The measure passed the lower house of Chile’s Congress on Tuesday by a margin of 127 to 14 after being anonymously approved by the Senate several weeks ago. Chile’s left-wing President Gabriel Boric, who is expected to sign the bill into law, hailed it as a “pro-family project that aims at the good living of all” in a Twitter post.

“This is a project that will contribute enormously to our quality of life,” said Labor Minister Jeannette Jara. “Yes, changes can be made to advance workers’ rights.”

The bill represents a legislative win for Boric, who won election on a left-wing platform promising to improve workers rights, combat inequality and promote social justice.

However, some of Boric’s larger ambitions — such as rewriting the country’s neoliberal constitution inherited from the era of right-wing dictator Augusto Pinochet and making large changes to the tax code — have faced setbacks.

Tuesday’s law incrementally lowers the work week over the course of five years until the country reaches 40 hours, the standard in many industrialised nations.

Latin America, however, has some of the longest work weeks in the world, with 48-hour work weeks in countries such as Peru, Argentina, Mexico and Panama and 44 hours in Brazil.

The South American nation of Ecuador, though, has a 40-hour work week.

Longer work weeks also do not necessarily mean enhanced productivity: France has a 35 hour work week and has some of the most productive workers of all the countries in the Organization for Economic Cooperation and Development (OECD).

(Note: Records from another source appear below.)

DFT results

At the HSE06 level, the (001) surface plane of ScSi in Pnma (5.3-Å-thick slab) (remark: doubtful: it includes the strain energy of another functional's geometry) shows a specific surface energy of 1.82 J/m².
According to rVV10, Ta7Se12 in C2/m has a DOS within ~0.4 eV of E_F of 0.540 states/eV per atom.
According to PBEsol, the (001) surface plane of YGeBi in Cmcm (10.4-Å-thick slab) has a vacuum work function of 4.04 eV.
According to PBEsol, La₃AuAg₃ in Imm2 has a DOS within ~0.2 eV of E_F of 0.905 states/eV per atom.
According to rMS-RPBEl, a Pb dopant on an Al site (Pb_Al) (next to 6 Al and 6 Mn) in MnAl₂ in Cmcm (1/24 substitution) (remark: not the ground state; doubtful: it includes the strain energy of another functional's geometry) has a substitutional energy of 2.20 eV.
At the r²SCAN level, SrInClBr2 in P21/m shows an average volume per atom of 34.5 Å3/atom.
According to r²SCAN+SOC, the (100) surface plane of InAl₄N₅ in I4̄ (10.6-Å-thick slab) has a computed band gap E_g of 1.13 eV. In the lab, Al0.8In0.2N (alloy, P63mc) shows a band gap of 4.24 eV (film, along c, 300 K, spectroscopic ellipsometry).
According to r²SCAN, a Mo dopant on a W site (Mo_W) in WAl₅ in C2/c (1/6 substitution) has a substitutional energy of -0.55 eV.
According to vdW-DF-C09, CuS₂ in R3̄m has a DOS within ~0.2 eV of E_F of 0.414 states/eV per atom and an avg. Fermi velocity v_F of 6.264 10⁵ m/s.
At the r²SCAN level, Ag₄Sn in I4/m shows an elastic stiffness c33 of 109.6 GPa, an elastic stiffness c44 of 36.41 GPa, a VRH Poisson's ratio of 0.390, a longitudinal sound speed in the polycrystalline material of 3.500 km/s, a shear sound speed (polycrystalline) of 1.486 km/s and a θ_D from elastic constants of 189.2 K.
At the r²SCAN level, Na₂LiCoH₆ in Fm3̄m shows a CBM effective mass of 0.93 mₑ.
According to mBEEF, Sn substituting for Bi in K4Na2AsBi in P-6m2 (1 in 4) has a largest single-site spin moment (m_max) of 0.323 μB.
According to PBEsol, a (100) film of Sr4Sb2N (about 10 Å thick (on the ordered crystal's own axes), with As for the outermost Sb) has a vacuum work function of 3.25 eV.
According to r²SCAN, a Sn dopant on a Sb site (Sn_Sb) (site 3 of 5) in In₂Ga₄AsSb₅ in P3m1 (1/15 substitution) (remark: doubtful) has a substitutional energy of 0.78 eV.
According to r²SCAN, the (100) surface plane of PrCu₂Ge₂ in I4/mmm (4.1-Å-thick slab) has a net magnetization of 0.48 μB/atom.
According to MACE-MPA-0 (machine-learned potential), Rh₄InSn₆ in I4̄2m has a formation energy of -0.40 eV/atom.
At the PBEsol level, a neutral vacant N site (Va_N) in Mn₇InN₂ in P4/mmm (40-atom cell, μ_i = μ_i(pure element)) (remark: doubtful) shows an energy of formation of 1.66 eV.
At the HSE06 level, LiAgPbMnCl6 in R3 shows a ρ_calc of 3.819 g/cm³, an average nearest-neighbor distance ⟨d_NN⟩ of 2.581 Å, a lattice constant a of 6.669 Å, a lattice constant c of 19.97 Å, an average distance between Ag and its 6 nearest neighbours of 2.883 Å and an average distance between Li and its 6 nearest neighbours of 2.613 Å.
According to PBEsol+DMFT, a neutral Nb vacancy in NbTeBr3 in P2/c (40-atom cell) has a largest long-lived d-shell local moment in the paramagnetic state of 0.404 μB and a highest instantaneous on-site magnetic moment of the d electrons of 1.650 μB.
At the LDA level, YMn2GeSi in I4mm (remark: doubtful: it includes the strain energy of another functional's geometry) shows a formation energy of -0.55 eV/atom.
At the mBEEF level, a neutral H interstitial in Mg9InSn2 in P4/mmm (24-atom cell, from the pure elements) (remark: doubtful: it includes the strain energy of another functional's geometry) shows an energy of formation of 0.22 eV.
At the MACE-MPA-0 (machine-learned potential) level, a neutral vacant Sr site (Va_Sr) in Sr₂TiGaO₆ in Fm3̄m (30-atom cell, μ_i = μ_i(pure element)) shows an energy of formation of 8.30 eV.
At the PBEsol level, the (110) surface plane of Ir₂Si in Fm3̄m (11.9-Å-thick slab) shows a specific surface energy of 2.35 J/m².
According to WC, orthorhombic LaYO3 in Pnma has a computed minimum direct band gap of 4.436 eV.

Other countries have also experimented with shortened work weeks, with one of the largest trials concluding in the United Kingdom earlier this year.

The trial, which included 61 companies, found that four-day work weeks led to decreased stress for workers and had little impact on revenue. The vast majority of the 61 companies decided to continue the practice after the trial had ended.

Tuesday’s bill in Chile prevents businesses from reducing salaries because of the change and allows workers to switch to a four-day work week. However, it does not apply to informal sectors of Chile’s economy, which constitute more than a quarter of the country’s workforce, according to the news agency AFP.

Some businesses have criticised the initiative, saying it will place them under strain as they try to adjust, but others have welcomed the change.

Danitza Becerra, the owner of a design company named Organic Style, told Reuters that her firm switched to a 40-hour work week years ago and it has been a positive experience.

“It’s a very good initiative that has changed our lives,” she said.